Am I a perfectionist or just want to be very organised?
One thing I know I can be such a perfectionist sometimes, like with drawing. I have made a drawing but never finished it. Even though others didn’t saw the flaw, I did and I know it is there. In this case, I can’t cover it up. Normally I try to cover it up by changing here and there.
But am I a perfectionist if I clear up my stuff before I go upstairs to my bed? I don’t think so. I just like the idea when I come downstairs in the morning that everything is cleared. That way I can find things easier and I don’t have to waste my time to clear up things. It uses to be very different few years ago. I even put my clothes away if I am not going to wear it the next day. Sometimes I even scare myself for being so organise these days. Really, I wasn’t like that at all!
One thing I realise, if I want to go for it with my plans then I have to let go some of my perfectionism. I want do the right way, perfect. I set the standard already very high, but I am realistic enough not to have high expectations. It need time to grow and develop. I just want to do the right way. I rather want spend time on drawing instead all those things around it. But I have no choice and have to spend time on that as well. Then I feel overwhelmed by it. I write everything down in my notebook so my head won’t be that chaotic. I can work down the list. It is just… sometimes I just don’t know where to start. Then I feel Mr. Chaos coming back in my head again.
I did however ask few friends of mine to help me. It is a big step to ask for help because I rather do it all by myself. But I can’t and have to reach out. Also, let go Miss Perfectionist.

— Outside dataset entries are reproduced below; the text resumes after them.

DFT results

At the r2SCAN, against HSE06's band edges level, hydrogen in an interstitial position (H_i) in ordered Cd0.5Zn0.5Te in I-42d, #122 shows a defect donor level below the conduction band edge of 0.70 eV, a deepest defect transition level, from the nearer of the VBM and CBM of 0.70 eV, an acceptor ionization energy ΔEA from the valence band edge of 1.11 eV and a formation energy of H_i⁺ at the VBM of 1.09 eV.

First-principles data

We ran r²SCAN+rVV10 on YKSe2 [R-3m] and found that its shear elastic modulus is 27 GPa and its Young's modulus is 68 GPa.

When the Ac3AsS3(13-41) surface [R3c] is calculated with r²SCAN, the surface energy σ is 0.86 J/m^2.

We ran HSE06 on K3Yb(OH)6 [C2/c] and found that its calculated lowest direct bandgap is 5.36 eV.

We ran r²SCAN on Ca4Cd3ZnHf8O24 [Pmc21] and found that its calculated bandgap is 3.95 eV.

When InLaTe [P4/nmm] is calculated with r²SCAN+rVV10, the ΔH_f is -1.17 eV/atom.

We ran r²SCAN on Re4YSi2 [P4_2/mnm] (spin-unpolarized) and found that its ΔH_f is -0.52 eV/atom.

We ran r²SCAN+U on K2BaV2P4O16 [C2/m] and found that its D_calc is 3.32 g/cm³ and its decomposition energy ΔE_d (compound minus competing phases) is 17 meV per atom.

We ran r²SCAN on CdAs4 [P2_1/c] and found that its shear elastic modulus is 21 GPa and its Young's modulus is 55 GPa.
non-crystalline In–Ga–Zn oxide with [In]:[Ga]:[Zn] = 1:2:1, O atom (bonded to 2 Ga and 1 Zn; 3.83 Å from the defect) at interstitial H (charge +1; as a hydroxyl; nearest metals Ga at 2.3 Å, Zn at 2.4 Å, Ga at 2.5 Å, Zn at 2.7 Å and Ga at 2.9 Å) / r²SCAN (remark: not checked against measurements; a learned potential made the glass; without the cell's charged background, about 0.2 eV higher per unit of positive charge; with the core hole its sign may differ) / initial-state ΔBE(O 1s) vs. the O mean in the defect-free film -0.61 eV / O 1s BE shift (initial state only, same atom, defective minus pristine) -0.06 eV
non-crystalline In–Ga–Zn oxide with [In]:[Ga]:[Zn] = 3:1:1, O atom (bonded to 2 In and 1 Zn; to 3 In and 1 Zn without the defect; 3.28 Å from the defect) at an O vacancy (charge 0; the missing O was bonded to 3 In and 1 Ga; nearest metals Ga at 1.6 Å, In at 1.8 Å, In at 2.4 Å, In at 2.7 Å and In at 3.4 Å) / r²SCAN (remark: not checked against measurements; a learned potential made the glass; with the core hole its sign may differ) / initial-state ΔBE(O 1s) vs. the O mean in the defect-free film -0.39 eV / O 1s BE shift (initial state only, same atom, defective minus pristine) -0.07 eV
non-crystalline In–Ga–Zn oxide with [In]:[Ga]:[Zn] = 5:1:6, O atom (bonded to 1 In and 3 Zn; 3.11 Å from the defect) at an O vacancy (charge +2; the missing O was bonded to 4 In; nearest metals In at 1.7 Å, In at 2.1 Å, In at 2.3 Å, In at 2.5 Å and Zn at 3.2 Å) / r²SCAN (remark: not checked against measurements; a learned potential made the glass; includes a lasting rearrangement of the glass; without the cell's charged background, about 0.2 eV higher per unit of positive charge; with the core hole its sign may differ) / initial-state ΔBE(O 1s) vs. the O mean in the defect-free film 0.47 eV / O 1s BE shift (initial state only, same atom, defective minus pristine) 0.11 eV
amorphous ternary oxide containing gallium and zinc in a mole ratio of 5 to 1, O atom (bonded to 3 Ga; to 4 Ga without the defect; 2.36 Å from the defect) at an O vacancy holding one H (charge -1; as H on metal; the missing O was bonded to 3 Ga; nearest metals Ga at 1.3 Å, Ga at 2.0 Å, Ga at 2.4 Å, Ga at 3.0 Å and Ga at 3.5 Å) / r²SCAN (remark: not checked against measurements; a learned potential made the glass; metals trap two of the electrons, and in HSE06 such forms are almost never as stable as charge +1; without the cell's charged background, about 0.2 eV higher per unit of positive charge; with the core hole its sign may differ) / initial-state ΔBE(O 1s) vs. the O mean in the defect-free film -0.16 eV / O 1s BE shift (initial state only, same atom, defective minus pristine) -0.43 eV
amorphous ternary oxide containing indium and gallium in a mole ratio of 2 to 1, O atom (bonded to 4 In; 2.58 Å from the defect) at interstitial H (charge -1; as a hydroxyl; nearest metals In at 2.4 Å, In at 2.5 Å, In at 2.6 Å, Ga at 2.8 Å and In at 3.1 Å) / r²SCAN (remark: not checked against measurements; a learned potential made the glass; the structure isn't a minimum in HSE06; it may ionize in a larger cell; metals trap two of the electrons, and in HSE06 such forms are almost never as stable as charge +1; without the cell's charged background, about 0.2 eV higher per unit of positive charge; with the core hole its sign may differ) / initial-state ΔBE(O 1s) vs. the O mean in the defect-free film -0.24 eV / O 1s BE shift (initial state only, same atom, defective minus pristine) -0.03 eV
amorphous ternary oxide containing gallium and zinc in a mole ratio of 1 to 2, O atom (bonded to 1 Ga and 2 Zn; to 1 Ga and 3 Zn without the defect; 2.82 Å from the defect) at interstitial H (charge -1; as H on metal; nearest metals Ga at 1.5 Å, Zn at 2.2 Å, Zn at 2.3 Å, Zn at 2.9 Å and Zn at 3.4 Å) / r²SCAN (remark: not checked against measurements; a learned potential made the glass; usually not the lowest form at this charge; without the cell's charged background, about 0.2 eV higher per unit of positive charge; with the core hole its sign may differ) / initial-state ΔBE(O 1s) vs. the O mean in the defect-free film -0.17 eV / O 1s BE shift (initial state only, same atom, defective minus pristine) -0.34 eV
In2O3 (amorphous), O atom (bonded to 3 In; 3.97 Å from the defect) at interstitial H (charge -1; as H on metal; nearest metals In at 1.8 Å, In at 2.0 Å, In at 3.1 Å, In at 3.4 Å and In at 3.4 Å) / r²SCAN (remark: not checked against measurements; a learned potential made the glass; usually not the lowest form at this charge; includes a lasting rearrangement of the glass; without the cell's charged background, about 0.2 eV higher per unit of positive charge; with the core hole its sign may differ) / initial-state ΔBE(O 1s) vs. the O mean in the defect-free film -0.34 eV / O 1s BE shift (initial state only, same atom, defective minus pristine) -0.14 eV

Suddenly I realise that I have difficulty with focussing on some aspect because I just don’t know what to write or how or where to start. Also. my insecurity gets in the way. That is why I hope with the self-help book I manage to get over it and move forward, believe in myself and that I can do it.
There is one aspect that still kind of hold me back and next month that aspect is gone. Then I know for sure I feel freer to go for it and spend all my time in realising what I want to do! I simply have to believe in myself and tell myself, I can do it!!